Strong Suppression of Weak Localization in Graphene

Low-field magnetoresistance is ubiquitous in low-dimensional metallic systems with high resistivity and well understood as arising due to quantum interference on self-intersecting diffusive trajectories. We have found that in graphene this weak-localization magnetoresistance is strongly suppressed and, in some cases, completely absent. The unexpected observation is attributed to mesoscopic corrugations of graphene sheets which can cause a dephasing effect similar to that of a random magnetic field.

Figure 1

Right inset: High-resolution AFM image of a graphene flake before microfabrication. The top (darker) part of the image, where no ripples are visible, is an oxidized Si wafer (the step height is $\approx 6\AA$). The smaller inset shows a 3 times magnified AFM image with contrast enhanced in order to see the ripples more clearly. Left inset: Scanning electron micrograph of one of our devices. Some larger ripples can also be seen on electron microscopy images. Main panel: Changes in resistivity of graphene with changing gate voltage. The arrows indicate gate voltages that correspond to magnetoresistance traces in Fig. 2a.

Figure 2

(a) Many graphene devices exhibited no sign of weak localization or antilocalization. Solid curves correspond to gate voltages shown by arrows in Fig. 1 ($\approx 10$, 20, and 50 V from top to bottom curve, respectively). The curves are shifted for clarity ($\rho \approx 1.5$, 0.8, and $0.4\mathrm{k}\Omega$ from top to bottom). The lowest curve corresponds to $k_{F}l\approx 50$. Notice magnification factors for the $\delta \rho$ scale against each of the curves. These factors were chosen so that the expected WL peak for all the curves would be of approximately the same size as the peak shown by the dashed curve calculated using the standard WL theory [11, 12]. (b) Magnetoresistance behavior at zero $V_g$ where $\rho$ reaches its maximum $\approx 6\mathrm{k}\Omega$. For such high resistivity (i.e., $\approx h/e^2$ per each type of carriers), a metal-insulator transition is generally expected but it does not occur in the case of graphene [2]. Both absolute value of $\rho$ and its magnetoresistance $\delta \rho (B)$ are practically temperature independent below 100 K. (c) Multilayer films [10] exhibited the standard weak-localization behavior.
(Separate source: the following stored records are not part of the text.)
Crystal; Space group; Case; Method; Remark; Result
CdSnSb2; -; (110) slab, about 14 Å thick, with P for the outermost Sb; DFT-PBEsol; -; electron affinity 4.44 eV
Nb5WC3N3; P3m1, no. 156; boron on the nitrogen site (site 2 of 3), 1 in 12; DFT-HSE06; -; density of states within about 0.4 eV of the Fermi level 0.346 states/eV per atom
Cs4Cl3Br; I4/mmm, no. 139; -; DFT-HSE06; -; "lattice constant a 7.126 Å; lattice constant c 14.23 Å; density 3.299 g/cm³; mean distance to the nearest neighbour 3.525 Å; shortest distance between two atoms 3.468 Å"
RuPtNi2Al2; P4mm; (110) surface, 7.9 Å film; r²SCAN+rVV10; -; surface energy 2.23 J/m²
(110) Ag2Cu3F8 surface; C2/m, no. 12; 10.2 Å film; r²SCAN+rVV10; -; electron affinity 5.55 eV
(10-11) rhombohedral V2O3 surface; -; 6.0 Å film; HISS; -; largest spin moment on one atom 1.683 μB
Y3Ga; Cmmm, no. 65; -; DFT-PBEsol; -; bulk modulus 50 GPa
HfMoSi4; P4/mmm, no. 123; -; DFT-r2SCAN; -; "lattice constant a 3.221 Å; lattice constant c 8.436 Å; density 7.339 g/cm³; mean distance to the nearest neighbour 2.628 Å; shortest distance between two atoms 2.584 Å"
(110) TaPd surface; P4/mmm, no. 123; 9.8 Å film; r²SCAN-L; -; density of states within about 0.2 eV of the Fermi level 0.980 states/eV per atom
Sc6Bi3Te2S; C2/m, no. 12; -; PET-MAD-S 1.6 (machine-learned potential); -; "shear modulus (Hill average) 37.50 GPa; Young's modulus (Hill average) 93.69 GPa; highest zone-centre vibration of the computed cell 272.9 cm⁻¹; energy of mixing from Sc2BiTe and Sc2BiS in the R-3m structure 9.968 meV/atom; Poisson's ratio (Hill average) 0.249; longitudinal speed of sound in a polycrystal 4.121 km/s"
Fr4AuBr3; Cmmm, no. 65; neutral bromine-on-gold antisite defect, 32-atom cell, from the pure elements; DFT-PBEsol; -; defect formation energy -3.52 eV
Hf4NbC2N3; Cm, no. 8; neutral missing hafnium atom (site 4 of 4), 30-atom cell, from the pure elements; DFT-HSE06; doubtful: it includes the strain energy of another functional's geometry; defect formation energy 3.91 eV
Cs2InBiI6; R-3, no. 148; -; PET-OMat-S (machine-learned potential); -; "elastic constant C11 15.79 GPa; elastic constant C12 9.84 GPa; elastic constant C13 7.61 GPa; elastic constant C33 11.03 GPa; elastic constant C44 0.07 GPa"
V6W5Mo; C2/m, no. 12; -; OFR2; -; density of states within about 0.4 eV of the Fermi level 0.917 states/eV per atom
(010) Y3BiTe2 surface; C2/m, no. 12; 13.0 Å film; DFT-HSE06; -; calculated band gap 0.00 eV
(100) Ni2HfGe2 surface; I4/mmm, no. 139; 7.6 Å film; DFT-PBEsol; -; surface energy 2.06 J/m²
(110) Ag2Al surface; C2/c, no. 15; 8.2 Å film; DFT-PBEsol; doubtful: this method may have relaxed the cell to another structure than the given one; density of states within about 0.2 eV of the Fermi level 0.266 states/eV per atom
Zr6CN3; C2; -; DFT-HSE06; -; "density of states within about 0.4 eV of the Fermi level 0.282 states/eV per atom; energy of mixing from Zr3N2 and Zr3C2 in the Immm structure -21.49 meV/atom"
Y2AuCuSi2; P-6m2; Pt substituting for Cu, 1 in 4; DFT-r2SCAN; -; density of states within about 0.4 eV of the Fermi level 0.367 states/eV per atom
MgCd2S2Te; P3m1, no. 156; -; HISS+SOC; -; calculated band gap 0.99 eV
CoCrP2; P21/m, no. 11; -; DFT (LDA); -; density of states within about 0.2 eV of the Fermi level 0.603 states/eV per atom
(100) Mo2Rh2Pt5 surface; C2/m, no. 12; 8.2 Å film; DFT-PBEsol; -; density of states within about 0.2 eV of the Fermi level 0.994 states/eV per atom
2H-TaS2; P63/mmc; O substituting for S, 1 in 16; M11-L; doubtful: the cells may differ in a second way, such as a distortion that only some of them made, so their differences needn't come from the stated change; density of states within about 0.4 eV of the Fermi level 0.590 states/eV per atom
HfNb2Mo3; P4/mmm, no. 123; zirconium on the niobium site, 1 in 8; r²SCAN+SOC; doubtful: it includes the strain energy of another functional's geometry; substitution energy 0.57 eV
La2C2O; C2/c; -; DFT-r2SCAN; -; energy of formation -1.42 eV per atom
Ti3Co2Au3; P-62m, no. 189; copper on the gold site, 1 in 9; DFT-r2SCAN; -; "lattice constant a 6.809 Å; lattice constant c 2.929 Å; mean distance from the doped site to its 12 nearest neighbours 2.778 Å; change in volume per atom -1.278 %"
WMo3; P4/mmm, no. 123; neutral tungsten-on-molybdenum antisite defect (next to 4 Mo and 4 W), 32-atom cell, Mo-rich; DFT-r2SCAN; -; defect formation energy 0.02 eV
Ba6Bi3O2; I4/mmm, no. 139; neutral interstitial oxygen, 33-atom cell, from the pure elements; DFT-r2SCAN; -; defect formation energy -2.15 eV
Cu2CrGaO4; C2/m, no. 12; magnesium on the copper site, 1 in 8; DFT-r2SCAN; -; "net spin moment of the cell 0.961 μB; largest spin moment on one atom 2.580 μB"
TiCoAl; I4mm, no. 107; -; DFT-PBEsol; -; density of states within about 0.4 eV of the Fermi level 0.938 states/eV per atom
La2Pd4GaAs3; C222, no. 21; silver on the palladium site (site 3 of 3), 1 in 12; DFT-r2SCAN; -; density of states within about 0.4 eV of the Fermi level 0.436 states/eV per atom
Ta5Co; C2/m; -; PBEsol+SOC; -; density of states within about 0.2 eV of the Fermi level 0.730 states/eV per atom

Shown is a device with $\rho \approx 1.2\mathrm{k}\Omega$ and mobility $\approx 10\hspace{0.17em}000{\mathrm{cm}}^2/\mathrm{V}\mathrm{s}$ (no gate voltage applied). A clear WL peak is seen at zero $B$. In higher fields, multilayer devices exhibit a large linear ($\propto B$) magnetoresistance. All curves shown in Fig. 2 were measured at 4 K.

Figure 3

A graphene device exhibiting some remnants of weak localization. The main panel shows its low-field magnetoresistance (solid curve; $n\approx 3\times {10}^{12}{\mathrm{cm}}^{-2}$; $l\approx 80\mathrm{nm}$; $T=4\mathrm{K}$). The dashed curve is the standard theory [11, 12] but scaled along the $y$ axis by a factor of 0.11 in order to fit the experimental curve. Because $L_{\varphi }$ can also be found from the correlation field of UCF, the absolute amplitude of the WL peak is the only fitting parameter. Left inset: Height $\Delta \rho$ of the MR peak as a function of $T$. Symbols are experimental data (normalized to $\Delta \rho$ at 4 K); $\ln T$ dependence is shown by the dashed line. Right inset: Phase-breaking length $L_{\varphi }$ (symbols) is well described by $1/\sqrt{T}$ dependence (dashed curve).